**YOUR ASSIGNMENT:** Scan the material for the word "Experimentally" and copy each line where it occurs.

**MATERIAL FOR THE TASK:**
DFT results

With r2SCAN, we obtain for Cs3Hg2PdF9 (P-3m1) a mean atomic volume of 18.4 Å3/atom.
Experimentally, CuInSe2 (I-42d) has a volume of 24.26 Å³/atom (diffraction). Calculations on CuInSe2 (I-42m) with r2SCAN+rVV10 yield a mean atomic volume of 25.6 Å3/atom.
Calculations on Y(OH)2F (P2_1/m) with r2SCAN yield a mean atomic volume of 9.6 Å3/atom.
Calculations on RbVS3 (Cmc2_1) with r2SCAN+rVV10 yield a mean atomic volume of 24.9 Å3/atom.
With r2SCAN+rVV10, we obtain for Hg3As2Br2 (P-1) a mean atomic volume of 27.4 Å3/atom.
Calculations on La2PdAs2 (P6_3/mmc) with r2SCAN+rVV10 yield a mean atomic volume of 25.1 Å3/atom.
Calculations on SrCd3Br8 (R-3m) with r2SCAN+rVV10 yield a mean atomic volume of 30.7 Å3/atom.
In experiments on CeHg (Pm-3m), the volume is 27.61 Å³/atom (diffraction). Calculations on CsCl-type CeHg with r2SCAN yield a mean atomic volume of 28.6 Å3/atom.
Calculations on MgIr2Ga3 (Cmmm) with r2SCAN yield a mean atomic volume of 17.8 Å3/atom.
Experimentally, C12H6O2Br4 (C2) has a volume of 13.63 Å³/atom (90 K, diffraction). Calculations on C12H6O2Br4 (C2) with r2SCAN+rVV10 yield a mean atomic volume of 13.4 Å3/atom.
Calculations on ScHfAl4 (F-43m) with r2SCAN yield a mean atomic volume of 17.5 Å3/atom.
With r2SCAN, we obtain for Sc4Ru2RhSn (R-3m) a mean atomic volume of 17.7 Å3/atom.
Calculations on EuRhGe3 (I4mm) with r2SCAN yield a mean atomic volume of 19.5 Å3/atom.
Calculations on Ag2Au (Immm) with r2SCAN yield a mean atomic volume of 17.4 Å3/atom.
With r2SCAN, we obtain for LaPt4In6 (I-42m) a mean atomic volume of 22.5 Å3/atom.
As measured, CaCe(CO3)2F (C2/c) has a volume of 12.14 Å³/atom (diffraction). Calculations on CaCe(CO3)2F (C2/c) with r2SCAN+U yield a mean atomic volume of 12.1 Å3/atom.
Calculations on Fe2Co4AlSi (R-3m) with r2SCAN yield a mean atomic volume of 11.1 Å3/atom.
With r2SCAN, we obtain for Cu3Mn3S8 (R-3m) a mean atomic volume of 16.9 Å3/atom.
Experiment gives Zr (P63/mmc) a volume of 23.28 Å³/atom (diffraction). With r2SCAN, we obtain for α-Zr (P6_3/mmc) a mean atomic volume of 23.5 Å3/atom.
Calculations on La2Mg4CuAg (Amm2) with r2SCAN yield a mean atomic volume of 24.4 Å3/atom.
With r2SCAN, we obtain for Ga4O3(BO3)2 (C2/m) a mean atomic volume of 11.8 Å3/atom.
With r2SCAN, we obtain for Hf4CAs2N (P-3m1) a mean atomic volume of 15.5 Å3/atom.
With r2SCAN, we obtain for Sc2Ag2C (R-3m) a mean atomic volume of 17.3 Å3/atom.
With r2SCAN, we obtain for Sr2Pd9Sn4 (P-3m1) a mean atomic volume of 20.4 Å3/atom.
Calculations on K3Na3MnBr8 (R-3m) with r2SCAN+U+rVV10 yield a mean atomic volume of 31.0 Å3/atom.
With r2SCAN, we obtain for MgGa6Al5 (C2/m) a mean atomic volume of 16.9 Å3/atom.
Calculations on La4Rh7Ga6 (Im-3m) with r2SCAN yield a mean atomic volume of 18.9 Å3/atom.
With r2SCAN+rVV10, we obtain for C8H14N4O (P-1) a mean atomic volume of 8.3 Å3/atom.
Calculations on CuMgCoF6 (C2/c) with r2SCAN+U yield a mean atomic volume of 11.1 Å3/atom.
With r2SCAN, we obtain for KLiPdF6 (P312) a mean atomic volume of 15.1 Å3/atom.
With r2SCAN+rVV10, we obtain for YMnInTe3 (Pnma) a mean atomic volume of 31.4 Å3/atom.
Calculations on FeHf(SO4)3 (Cc) with r2SCAN+U yield a mean atomic volume of 14.7 Å3/atom.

**YOUR SOLUTION:**
Experimentally, CuInSe2 (I-42d) has a volume of 24.26 Å³/atom (diffraction). Calculations on CuInSe2 (I-42m) with r2SCAN+rVV10 yield a mean atomic volume of 25.6 Å3/atom.
Experimentally, C12H6O2Br4 (C2) has a volume of 13.63 Å³/atom (90 K, diffraction). Calculations on C12H6O2Br4 (C2) with r2SCAN+rVV10 yield a mean atomic volume of 13.4 Å3/atom.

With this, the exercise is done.